Inductive Proof on Well Known Sum

[Shackman]

Homework Statement

Use induction to prove the equation
(1+2+...+n)^2 = 1^3 + 2^3 + ... + n^3

2. The attempt at a solution
I've done three inductive proofs previous to this one where I showed that the equation was true for some case (usually n=1), then assumed it was true for n, and proved it was true for n+1. This proof doesn't seem to fit that form though because for the other proofs I could write it as the right hand side of the equation (since it's assumed that it is true for n) plus the right hand side of the equation when n+1 is plugged in. But in this case..

(1+2+...+n+(n+1))^2 != (1+2+...+n)^2 + (n+1)^2

So, I guess I haven't done a proof like this and could use a nudge in the right direction..

 

[Mystic998]

What is \sum^{n}_{i=1} i?

 

[Shackman]

n(n+1)/2

In an effort to see where you're going with this, I thought I'd do the same for i^2 and got

n^2(n^2 + 1)/4

Either this isn't correct or I'm not sure where you're headed.

 

[Mystic998]

n(n+1)/2

In an effort to see where you're going with this, I thought I'd do the same for i^2 and got

n^2(n^2 + 1)/4

Either this is correct or I'm not sure where you're headed.

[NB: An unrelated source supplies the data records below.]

Compound, Symmetry, System, Theory, Remark, Electron affinity [eV]
α-lithium aluminate, -, "(11-20) facet, slab thickness = 7.1 Å", revPBE, -, 2.15
pyrite-type ZnSe2, Pa-3, "(110) surface, 4.4 Å film", PBE0@PBE, -, 3.56
AsIn3P2, "P3m1, trigonal", "(11-20) facet, slab thickness = 6.3 Å", PBE+D3, -, 4.57
TlGaGe2Te2, R3m, "sheet, 1 layer", HSE, doubtful, 4.44
C6Ge5Si, "P31m, trigonal", "(10-10) facet, slab thickness = 14.3 Å", rVV10, -, 4.25
As2S2Se, -, 2D sheet, GGA-PBEsol, -, 3.77
AlAs (aluminum arsenide), -, "slab cut parallel to the (110) plane, approximately 10 Å thick, with Sb on the outermost As sites", HSE06+D3(BJ), -, 4.31
BiSbSnTe4, "R3m, rhombohedral", "2D sheet, 2 ML", LDA, doubtful, 4.62
ordered GeTe0.25Se0.75, -, 2D sheet, LDA, -, 3.53
NaBiS2, R-3m, "(11-20) surface, 4.0 Å film", HSE, -, 2.29
Cd2Se3Zn, "I-4m2, tetragonal", "(100) facet, slab thickness = 4.3 Å", PBE+D3(BJ), -, 3.56
BiSb3SeTe5, -, sheet, PBE+D4+SOC, -, 4.56
BiSbTe3, P2/m, "sheet, 1 layer", HSE, -, 4.17
Sc3InN4, C2/m, "(010) surface, 8.0 Å film", GGA-PBE, -, 3.33
wolframite-type magnesium tungstate, -, "(001) facet, slab thickness = 9.9 Å", GGA-PBEsol, -, 4.02
CsNbF6 (cesium hexafluoroniobate), "R-3, rhombohedral", "(11-20) facet, slab thickness = 12.0 Å", rSCAN, -, 4.06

Well, the second part isn't correct at all (\sum^{n}_{i=1} i^2 = \frac{n(n+1)(2n+1)}{6}), but that wasn't really my point. Look at the left hand side of your proposed equality.

 

[Shackman]

Alright, so the left hand side is equal to ((n(n+1))/2)^2 or (n^4 +2n^3 +n^2)/4...

 

[Mystic998]

So prove that (n(n+1)/2)^2 is equal to the right hand side. Much easier to verify.

 

[Shackman]

That is a proof of the equality but it isn't inductive though. Inductive proofs always follow the form:
1) prove the base case
2) write the induction hypothesis for the case of n (assume its true basically)
3) use 2) to prove for n+1

 

[Hurkyl]

(1+2+...+n+(n+1))^2 != (1+2+...+n)^2 + (n+1)^2

As you say, that is not the correct formula for the square of two things. Fortunately, you know the right formula for the square of two things... (right?)

 

[Shackman]

You're talking about the binomial theorem right?